DIRECTIONS - Go through the material below and copy all lines with "PBEsol".

DATA PROVIDED -
Relaxed structures: RuRhAl2

Films of RuRhAl2 with (110) faces were cut to different thicknesses. Each has the bulk's composition, and bare surfaces. The in-plane lattice was held at the bulk's, and all atoms relaxed.

The (110) surface of RuRhAl2 (Fm-3m), 4.2 Å film, relaxed in r2SCAN:
8
Lattice="4.2085 0 0 0 5.9516 0 0 0 15.1" pbc="T T F"
Rh 2.104 0 6.504
Al 0 1.505 6.535
Ru 2.104 2.976 6.538
Al 0 4.447 6.535
Ru 0 0 8.562
Al 2.104 1.471 8.565
Rh 0 2.976 8.596
Al 2.104 4.48 8.565

The (110) surface of RuRhAl2 (Fm-3m), 4.2 Å film, relaxed in PBEsol:
8
Lattice="4.2002 0 0 0 5.94 0 0 0 15.1" pbc="T T F"
Rh 2.1 0 6.525
Al 0 1.5 6.496
Al 0 4.44 6.496
Ru 2.1 2.97 6.558
Ru 0 0 8.542
Al 2.1 1.47 8.604
Rh 0 2.97 8.575
Al 2.1 4.47 8.604

The (110) surface of RuRhAl2 (Fm-3m), 6.3 Å film, relaxed in r2SCAN:
12
Lattice="4.2085 0 0 0 5.9516 0 0 0 17.2" pbc="T T F"
Al 0 1.492 6.508
Ru 2.104 2.976 6.538
Al 0 4.459 6.508
Rh 2.104 0 6.552
Ru 0 0 8.6
Al 2.104 1.5 8.6
Rh 0 2.976 8.6
Al 2.104 4.451 8.6
Rh 2.104 0 10.648
Al 0 1.492 10.692
Ru 2.104 2.976 10.662
Al 0 4.459 10.692

The (110) surface of RuRhAl2 (Fm-3m), 6.3 Å film, relaxed in PBEsol:
12
Lattice="4.2002 0 0 0 5.94 0 0 0 17.2" pbc="T T F"
Al 0 1.487 6.498
Ru 2.1 2.97 6.544
Al 0 4.453 6.498
Rh 2.1 0 6.564
Ru 0 0 8.6
Al 2.1 1.498 8.6
Rh 0 2.97 8.6
Al 2.1 4.442 8.6
Rh 2.1 0 10.636
Al 0 1.487 10.702
Ru 2.1 2.97 10.656
Al 0 4.453 10.702

The (110) surface of RuRhAl2 (Fm-3m), 8.4 Å film, relaxed in r2SCAN:
16
Lattice="4.2085 0 0 0 5.9516 0 0 0 19.3" pbc="T T F"
Rh 2.104 0 6.534
Al 0 1.502 6.519
Ru 2.104 2.976 6.523
Al 0 4.45 6.519
Ru 0 0 8.613
Al 2.104 1.499 8.576
Rh 0 2.976 8.641
Al 2.104 4.453 8.576
Rh 2.104 0 10.659
Al 0 1.477 10.724
Ru 2.104 2.976 10.687
Al 0 4.474 10.724
Ru 0 0 12.777
Al 2.104 1.474 12.781
Rh 0 2.976 12.766
Al 2.104 4.478 12.781

The (110) surface of RuRhAl2 (Fm-3m), 8.4 Å film, relaxed in PBEsol:
16
Lattice="4.2002 0 0 0 5.94 0 0 0 19.3" pbc="T T F"
Al 0 1.499 6.507
Ru 2.1 2.97 6.536
Al 0 4.441 6.507
Rh 2.1 0 6.551
Ru 0 0 8.612
Al 2.1 1.496 8.586
Rh 0 2.97 8.641
Al 2.1 4.444 8.586
Rh 2.1 0 10.659
Al 0 1.474 10.714
Ru 2.1 2.97 10.688
Al 0 4.466 10.714
Rh 0 2.97 12.749
Ru 0 0 12.764
Al 2.1 1.471 12.793
Al 2.1 4.469 12.793

The (110) surface of RuRhAl2 (Fm-3m), 10.5 Å film, relaxed in r2SCAN:
20
Lattice="4.2085 0 0 0 5.9516 0 0 0 21.4" pbc="T T F"
Rh 2.104 0 6.532
Al 0 1.501 6.512
Ru 2.104 2.976 6.518
Al 0 4.451 6.512
Ru 0 0 8.608
Al 2.104 1.495 8.581
Rh 0 2.976 8.626
Al 2.104 4.457 8.581
Rh 2.104 0 10.7
Al 0 1.481 10.7
Ru 2.104 2.976 10.7
Al 0 4.471 10.7
Ru 0 0 12.792
Al 2.104 1.495 12.819
Rh 0 2.976 12.774
Al 2.104 4.457 12.819
Rh 2.104 0 14.868
Al 0 1.501 14.888
Ru 2.104 2.976 14.882
Al 0 4.451 14.888

The (110) surface of RuRhAl2 (Fm-3m), 10.5 Å film, relaxed in PBEsol:
20
Lattice="4.2002 0 0 0 5.94 0 0 0 21.4" pbc="T T F"
Al 0 1.498 6.502
Ru 2.1 2.97 6.533
Al 0 4.442 6.502
Rh 2.1 0 6.552
Ru 0 0 8.608
Al 2.1 1.492 8.592
Rh 0 2.97 8.631
Al 2.1 4.448 8.592
Rh 2.1 0 10.7
Al 0 1.477 10.7
Ru 2.1 2.97 10.7
Al 0 4.463 10.7
Ru 0 0 12.792
Al 2.1 1.492 12.808
Rh 0 2.97 12.769
Al 2.1 4.448 12.808
Rh 2.1 0 14.848
Al 0 1.498 14.898
Ru 2.1 2.97 14.867
Al 0 4.442 14.898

EXERCISE RESPONSE -
The (110) surface of RuRhAl2 (Fm-3m), 4.2 Å film, relaxed in PBEsol:
The (110) surface of RuRhAl2 (Fm-3m), 6.3 Å film, relaxed in PBEsol:
The (110) surface of RuRhAl2 (Fm-3m), 8.4 Å film, relaxed in PBEsol:
The (110) surface of RuRhAl2 (Fm-3m), 10.5 Å film, relaxed in PBEsol:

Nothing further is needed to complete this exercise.